During his tenure at The AV Club, Dissolve editor Scott Tobias conceived of ‘The New Cult Canon’ – a list of modern classics from across the board, blind to the demarcations of low and high culture. It was one of the key critical milestones of the last decade; acknowledging the inescapable importance of a canon in film culture while simultaneously raising the level of discourse and attention afforded to films that, while well-respected, were never treated with the uniform reverence given to more prestigious counterparts. Perhaps more importantly, Tobias’ list reflects the fact that even poorer films can be as important in gauging the cinematic climate of a particular era as the great works, cult or otherwise.
The canon as a concept in cinema relies on the unshakable, monolithic classics that define the art. The Westerns in the group are equally feted; from The Searchers (1956) to Rio Bravo (1959), they are weighty works that encapsulate the ethos of the Western; America is found within. Imagine an alternative Western canon; one which is informed by its sturdier counterpart but still willing to blaze its own unique, curious trails. One that covers snowy peaks, psychedelic expanses and blood-scorched dirt; the flipside to the genre’s expansive aesthetic, but equally important. Samuel Fuller’s Forty Guns (1957) would be its centerpiece; a propulsive masterwork of extraordinary technical panache. Like Nicholas Ray’s Johnny Guitar (1954) or Fritz Lang’s Rancho Notorious (1952), it is a matriarchal Western in which Barbara Stanwyck’s local rancher clashes with a marshal who is new to town (Barry Sullivan).

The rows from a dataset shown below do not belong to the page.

Relaxed crystal structures

TlAgSn2Te2 (P3m1), relaxed in r2SCAN+rVV10:
{"group": "P3m1", "cell": {"a": 4.75, "c": 10.654}, "sites": [["Sn", "1b", "1/3", "2/3", 0.0385], ["Sn", "1c", "2/3", "1/3", 0.9621], ["Te", "1b", "1/3", "2/3", 0.3039], ["Te", "1c", "2/3", "1/3", 0.7047], ["Ag", "1c", "2/3", "1/3", 0.3297], ["Tl", "1a", 0, 0, 0.5515]]}

TlAgPb2Te2 (P3m1), relaxed in r2SCAN+rVV10:
{"group": "P3m1", "cell": {"a": 4.918, "c": 10.541}, "sites": [["Pb", "1b", "1/3", "2/3", 0.044], ["Pb", "1c", "2/3", "1/3", 0.9636], ["Te", "1b", "1/3", "2/3", 0.3207], ["Te", "1c", "2/3", "1/3", 0.6967], ["Ag", "1c", "2/3", "1/3", 0.3349], ["Tl", "1a", 0, 0, 0.5515]]}

Ba2Ag2PbBi2Te4 (P-3m1), relaxed in r2SCAN+rVV10:
{"group": "P-3m1", "cell": {"a": 4.715, "c": 20.541}, "sites": [["Pb", "1a", 0, 0, 0], ["Te", "2d", "1/3", "2/3", 0.0896], ["Ba", "2d", "2/3", "1/3", 0.1929], ["Te", "2c", 0, 0, 0.298], ["Ag", "2d", "1/3", "2/3", 0.3222], ["Bi", "2d", "1/3", "2/3", 0.4637]]}

Ba4Ag2PbBi2Te4Se2 (R-3m), relaxed in r2SCAN+rVV10:
{"group": "R-3m", "cell": {"a": 4.66, "c": 86.179}, "sites": [["Pb", "3a", 0, 0, 0], ["Te", "6c", 0, 0, 0.6883], ["Ba", "6c", 0, 0, 0.3799], ["Te", "6c", 0, 0, 0.0715], ["Ba", "6c", 0, 0, 0.763], ["Se", "6c", 0, 0, 0.4519], ["Ag", "6c", 0, 0, 0.1243], ["Bi", "6c", 0, 0, 0.1578]]}

Ba4Ag2PbBi2Te6 (R-3m), relaxed in r2SCAN+rVV10:
{"group": "R-3m", "cell": {"a": 4.774, "c": 86.005}, "sites": [["Pb", "3a", 0, 0, 0], ["Te", "6c", 0, 0, 0.6878], ["Ba", "6c", 0, 0, 0.3788], ["Te", "6c", 0, 0, 0.0699], ["Ba", "6c", 0, 0, 0.761], ["Te", "6c", 0, 0, 0.4525], ["Ag", "6c", 0, 0, 0.1244], ["Bi", "6c", 0, 0, 0.1581]]}

Ba2Ag2PbBi2Mg2Te6 (R-3m), relaxed in r2SCAN+rVV10:
{"group": "R-3m", "cell": {"a": 4.663, "c": 81.278}, "sites": [["Pb", "3a", 0, 0, 0], ["Te", "6c", 0, 0, 0.3562], ["Ba", "6c", 0, 0, 0.716], ["Te", "6c", 0, 0, 0.0753], ["Ag", "6c", 0, 0, 0.4201], ["Mg", "6c", 0, 0, 0.1121], ["Te", "6c", 0, 0, 0.4548], ["Bi", "6c", 0, 0, 0.8238]]}

Ba4Ag2PbBi2Po2Te4 (R-3m), relaxed in r2SCAN+rVV10:
{"group": "R-3m", "cell": {"a": 4.846, "c": 85.333}, "sites": [["Pb", "3a", 0, 0, 0], ["Te", "6c", 0, 0, 0.6876], ["Ba", "6c", 0, 0, 0.3784], ["Te", "6c", 0, 0, 0.0694], ["Ba", "6c", 0, 0, 0.7602], ["Po", "6c", 0, 0, 0.4529], ["Ag", "6c", 0, 0, 0.1245], ["Bi", "6c", 0, 0, 0.1584]]}

Ba2Ag2PbBi2Te4 (P-3m1), relaxed in r2SCANh:
{"group": "P-3m1", "cell": {"a": 4.736, "c": 20.766}, "sites": [["Pb", "1a", 0, 0, 0], ["Te", "2d", "1/3", "2/3", 0.0892], ["Ba", "2d", "2/3", "1/3", 0.1921], ["Te", "2c", 0, 0, 0.2964], ["Ag", "2d", "1/3", "2/3", 0.3228], ["Bi", "2d", "1/3", "2/3", 0.4647]]}

Ba2Sr2Ag2PbBi2Te6 (R-3m), relaxed in r2SCAN+rVV10:
{"group": "R-3m", "cell": {"a": 4.721, "c": 84.751}, "sites": [["Pb", "3a", 0, 0, 0], ["Te", "6c", 0, 0, 0.6884], ["Ba", "6c", 0, 0, 0.3801], ["Te", "6c", 0, 0, 0.0718], ["Sr", "6c", 0, 0, 0.761], ["Te", "6c", 0, 0, 0.4509], ["Ag", "6c", 0, 0, 0.1236], ["Bi", "6c", 0, 0, 0.1579]]}

Ba2Ag2PbBi2Te4 (R-3m), relaxed in r2SCANh:
{"group": "R-3m", "cell": {"a": 4.725, "c": 62.651}, "sites": [["Pb", "3a", 0, 0, 0], ["Te", "6c", 0, 0, 0.6963], ["Ba", "6c", 0, 0, 0.3971], ["Te", "6c", 0, 0, 0.0985], ["Ag", "6c", 0, 0, 0.774], ["Bi", "6c", 0, 0, 0.8213]]}

Ag2PbBi2Te2 (R-3m), relaxed in r2SCANh:
{"group": "R-3m", "cell": {"a": 4.628, "c": 38.062}, "sites": [["Pb", "3a", 0, 0, 0], ["Te", "6c", 0, 0, 0.3842], ["Ag", "6c", 0, 0, 0.7366], ["Bi", "6c", 0, 0, 0.8132]]}

Na2Ba2Ag2Pb3Bi2Te7 (P3m1), relaxed in r2SCANh:
{"group": "P3m1", "cell": {"a": 4.744, "c": 32.898}, "sites": [["Bi", "1c", "2/3", "1/3", 0.0223], ["Ag", "1c", "2/3", "1/3", 0.1111], ["Te", "1a", 0, 0, 0.1286], ["Pb", "1b", "1/3", "2/3", 0.187], ["Te", "1c", "2/3", "1/3", 0.2428], ["Ba", "1a", 0, 0, 0.3075], ["Te", "1b", "1/3", "2/3", 0.3748], ["Na", "1a", 0, 0, 0.4164], ["Na", "1b", "1/3", "2/3", 0.472], ["Te", "1a", 0, 0, 0.5138], ["Pb", "1b", "1/3", "2/3", 0.5726], ["Te", "1c", "2/3", "1/3", 0.6282], ["Ba", "1a", 0, 0, 0.693], ["Te", "1b", "1/3", "2/3", 0.7576], ["Pb", "1c", "2/3", "1/3", 0.8135], ["Te", "1a", 0, 0, 0.8718], ["Ag", "1b", "1/3", "2/3", 0.8894], ["Bi", "1b", "1/3", "2/3", 0.9782]]}

Ra2Sr2Ag2PbBi2Te6 (R-3m), relaxed in r2SCAN+rVV10:
{"group": "R-3m", "cell": {"a": 4.745, "c": 85.614}, "sites": [["Pb", "3a", 0, 0, 0], ["Te", "6c", 0, 0, 0.6881], ["Sr", "6c", 0, 0, 0.3771], ["Te", "6c", 0, 0, 0.0659], ["Ra", "6c", 0, 0, 0.7587], ["Te", "6c", 0, 0, 0.452], ["Ag", "6c", 0, 0, 0.1241], ["Bi", "6c", 0, 0, 0.158]]}
Relaxed structures from a DFT study of these cases:
- the Ta-N pair (Ta on Cu's site and interstitial N) in Cu (Fm-3m); 108-site supercell
- Ta on Cu's site in Cu (Fm-3m); 108-site supercell
- interstitial N in Cu (Fm-3m); 108-site supercell

They can include metastable forms, forms that only their symmetry keeps from distorting, and reference structures, such as a clean host or a free molecule. Many lattices were held, and may come from another functional. Learned potentials proposed many of the starting structures, and made any amorphous part.

A supercell with Ta in place of Cu and interstitial N (107 Cu, 1 N and 1 Ta atoms), relaxed in r2SCAN:
109
Lattice="0 0 10.7158 10.7158 0 0 0 10.7158 0" pbc="T T T"
Cu 1.786 5.358 0
Cu 1.786 0 1.779
Cu 5.177 0 1.829
N 7.144 0 1.802
Cu 9.11 0 1.829
Cu 0.037 1.82 1.795
Cu 3.535 1.82 1.795
Cu 7.144 1.966 1.829
Cu 1.786 3.589 1.795
Cu 5.324 3.609 1.795
Cu 8.964 3.609 1.795
Cu 0.017 5.358 1.795
Cu 3.555 5.358 1.795
Cu 7.144 5.358 1.779
Cu 1.786 7.127 1.795
Cu 5.324 7.107 1.795
Cu 8.964 7.107 1.795
Cu 7.144 8.749 1.829
Cu 0.037 8.896 1.795
Cu 3.535 8.896 1.795
Cu 0.039 0 3.603
Cu 3.533 0 3.603
Cu 1.786 1.802 3.59
Cu 5.322 1.822 3.61
Cu 8.966 1.822 3.61
Cu 0.014 3.586 3.587
Cu 3.557 3.586 3.587
Cu 7.144 3.61 3.603
Cu 1.786 5.358 3.582
Cu 5.342 5.358 3.59
Cu 8.946 5.358 3.59
Cu 0.014 7.129 3.587
Cu 3.557 7.129 3.587
Cu 7.144 7.105 3.603
Cu 1.786 8.914 3.59
Cu 5.322 8.894 3.61
Cu 8.966 8.894 3.61
Cu 7.144 0 3.718
Cu 1.786 0 5.357
Cu 5.333 0 5.381
Cu 8.954 0 5.381
Cu 0.015 1.801 5.37
Cu 3.557 1.801 5.37
Cu 7.144 1.81 5.381
Cu 1.786 3.584 5.364
Cu 5.343 3.587 5.37
Cu 8.944 3.587 5.37
Cu 0.012 5.358 5.364
Cu 3.56 5.358 5.364
Cu 7.144 5.358 5.357
Cu 1.786 7.132 5.364
Cu 5.343 7.129 5.37
Cu 8.944 7.129 5.37
Cu 0.015 8.915 5.37
Cu 3.557 8.915 5.37
Cu 7.144 8.905 5.381
Cu 0.039 0 7.116
Cu 3.533 0 7.116
Cu 1.786 1.801 7.134
Cu 5.339 1.805 7.136
Cu 8.949 1.805 7.136
Cu 0.014 3.586 7.138
Cu 3.558 3.586 7.138
Cu 7.144 3.611 7.116
Cu 1.786 5.358 7.141
Cu 5.343 5.358 7.134
Cu 8.945 5.358 7.134
Cu 0.014 7.13 7.138
Cu 3.558 7.13 7.138
Cu 7.144 7.105 7.116
Cu 1.786 8.915 7.134
Cu 5.339 8.911 7.136
Cu 8.949 8.911 7.136
Cu 7.144 0 7.162
Cu 1.786 0 8.917
Cu 5.268 0 8.862
Cu 9.02 0 8.862
Cu 0.033 1.81 8.903
Cu 3.539 1.81 8.903
Cu 7.144 1.876 8.862
Cu 1.786 3.588 8.922
Cu 5.334 3.605 8.903
Cu 8.953 3.605 8.903
Cu 0.016 5.358 8.922
Cu 3.556 5.358 8.922
Cu 7.144 5.358 8.917
Cu 1.786 7.128 8.922
Cu 5.334 7.111 8.903
Cu 8.953 7.111 8.903
Cu 7.144 8.84 8.862
Cu 0.033 8.906 8.903
Cu 3.539 8.906 8.903
Ta 7.144 0 10.617
Cu 0.017 0 10.695
Cu 3.555 0 10.695
Cu 1.786 1.794 10.707
Cu 5.289 1.855 10.673
Cu 8.999 1.855 10.673
Cu 0.028 3.6 10.711
Cu 3.544 3.6 10.711
Cu 7.144 3.589 10.695
Cu 5.349 5.358 10.707
Cu 8.938 5.358 10.707
Cu 0.028 7.116 10.711
Cu 3.544 7.116 10.711
Cu 7.144 7.127 10.695
Cu 1.786 8.921 10.707
Cu 5.289 8.861 10.673
Cu 8.999 8.861 10.673

A supercell with Ta in place of Cu and interstitial N (107 Cu, 1 N and 1 Ta atoms), relaxed in r2SCAN:
109
Lattice="0 0 10.7158 10.7158 0 0 0 10.7158 0" pbc="T T T"
Ta 7.174 0 0.023
Cu 10.684 0 0.034
Cu 1.76 1.809 0.029
Cu 8.973 1.847 0.015
Cu 5.343 1.858 0.027
Cu 0.012 3.604 0.009
Cu 3.554 3.612 0.019
Cu 7.154 3.588 0.006
Cu 1.777 5.358 0.013
Cu 5.367 5.358 0.012
Cu 8.933 5.358 0.005
Cu 0.012 7.112 0.009
Cu 3.554 7.104 0.019
Cu 7.154 7.128 0.006
Cu 1.76 8.907 0.029
Cu 5.343 8.858 0.027
Cu 8.973 8.869 0.015
Cu 3.588 0 0.109
Cu 1.773 0 1.811
Cu 5.336 0 1.849
Cu 0.005 1.805 1.81
Cu 3.558 1.811 1.818
Cu 7.153 1.842 1.839
Cu 1.78 3.589 1.802
Cu 5.354 3.599 1.809
Cu 8.941 3.595 1.805
Cu -0.001 5.358 1.801
Cu 3.565 5.358 1.8
Cu 7.151 5.358 1.794
Cu 1.78 7.127 1.802
Cu 5.354 7.117 1.809
Cu 8.941 7.12 1.805
Cu 0.005 8.91 1.81
Cu 3.558 8.905 1.818
Cu 7.153 8.874 1.839
Cu 8.975 0 1.852
Cu 0.016 0 3.597
Cu 3.557 0 3.598
Cu 7.151 0 3.571
Cu 1.776 1.804 3.578
Cu 5.358 1.811 3.584
Cu 8.942 1.805 3.586
Cu 0 3.585 3.579
Cu 3.565 3.585 3.577
Cu 7.15 3.6 3.592
Cu 1.781 5.358 3.576
Cu 5.356 5.358 3.581
Cu 8.936 5.358 3.579
Cu 0 7.13 3.579
Cu 3.565 7.13 3.577
Cu 7.15 7.115 3.592
Cu 1.776 8.912 3.578
Cu 5.358 8.905 3.584
Cu 8.942 8.911 3.586
Cu 1.774 0 5.339
Cu 5.38 0 5.331
Cu 8.93 0 5.341
Cu 3.567 1.812 5.332
Cu 7.155 1.795 5.346
Cu 10.714 1.802 5.347
Cu 1.781 3.587 5.349
Cu 5.36 3.588 5.347
Cu 3.567 5.358 5.347
Cu 1.781 7.129 5.349
Cu 5.36 7.128 5.347
Cu 3.567 8.904 5.332
Cu 7.155 8.921 5.346
Cu 10.714 8.914 5.347
Cu 8.936 3.587 5.351
Cu 7.15 5.358 5.352
Cu 10.715 5.358 5.35
Cu 8.936 7.129 5.351
Cu 3.575 0 7.002
Cu 7.175 0 7.122
Cu 10.705 0 7.093
Cu 1.76 1.818 7.112
Cu 5.376 1.822 7.102
Cu 8.941 1.809 7.116
Cu 3.568 3.599 7.118
Cu 7.153 3.598 7.118
Cu 10.712 3.59 7.129
Cu 1.776 5.358 7.126
Cu 5.364 5.358 7.123
Cu 8.935 5.358 7.132
Cu 3.568 7.117 7.118
Cu 7.153 7.118 7.118
Cu 10.712 7.126 7.129
Cu 1.76 8.898 7.112
Cu 5.376 8.894 7.102
Cu 8.941 8.907 7.116
Cu 1.61 0 8.929
N 3.498 0 8.901
Cu 5.425 0 8.879
Cu 8.998 0 8.892
Cu 7.166 1.837 8.89
Cu 10.699 1.829 8.92
Cu 3.557 1.919 8.926
Cu 1.764 3.605 8.925
Cu 5.365 3.609 8.916
Cu 8.935 3.596 8.918
Cu 3.565 5.358 8.923
Cu 7.151 5.358 8.927
Cu 10.709 5.358 8.923
Cu 1.764 7.111 8.925
Cu 5.365 7.107 8.916
Cu 8.935 7.12 8.918
Cu 3.557 8.797 8.926
Cu 7.166 8.879 8.89
Cu 10.699 8.887 8.92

It was made at the closing years of the genre’s heyday, and yet it is not self-consciously mournful. Instead, the promise of the West is couched as a struggle for freedom and control; the local pioneers – defined by their land that’s run on their own terms – and the Federal government who are there to subsume the land into the rest of America. Fuller was fascinated by this tension; his films The Baron of Arizona (1950) and I Shot Jesse James (1949) were similarly predisposed. Fuller was always a master, but Forty Guns found him at the height of his powers, deploying some of the best crane and tracking shots this side of Minnelli. Picture the thrilling kinetica of De Palma’s Snake Eyes (1998) transferred to the Old West. The camera swooshes, the violence crackles and the pace never lets up; it’s quite a thrill. Let us anoint Forty Guns as the centerpiece of the Cult Western Canon, where it would be joined by the likes of Wellman’s Track of the Cat (1954), Tourneur’s Canyon Passage (1946) and Hellman’s The Shooting (1966). Ford and Hawks were the kings of the West, but these guys were the unruly knights, marching to the beat of their own drum across cinema’s vast, rich landscape.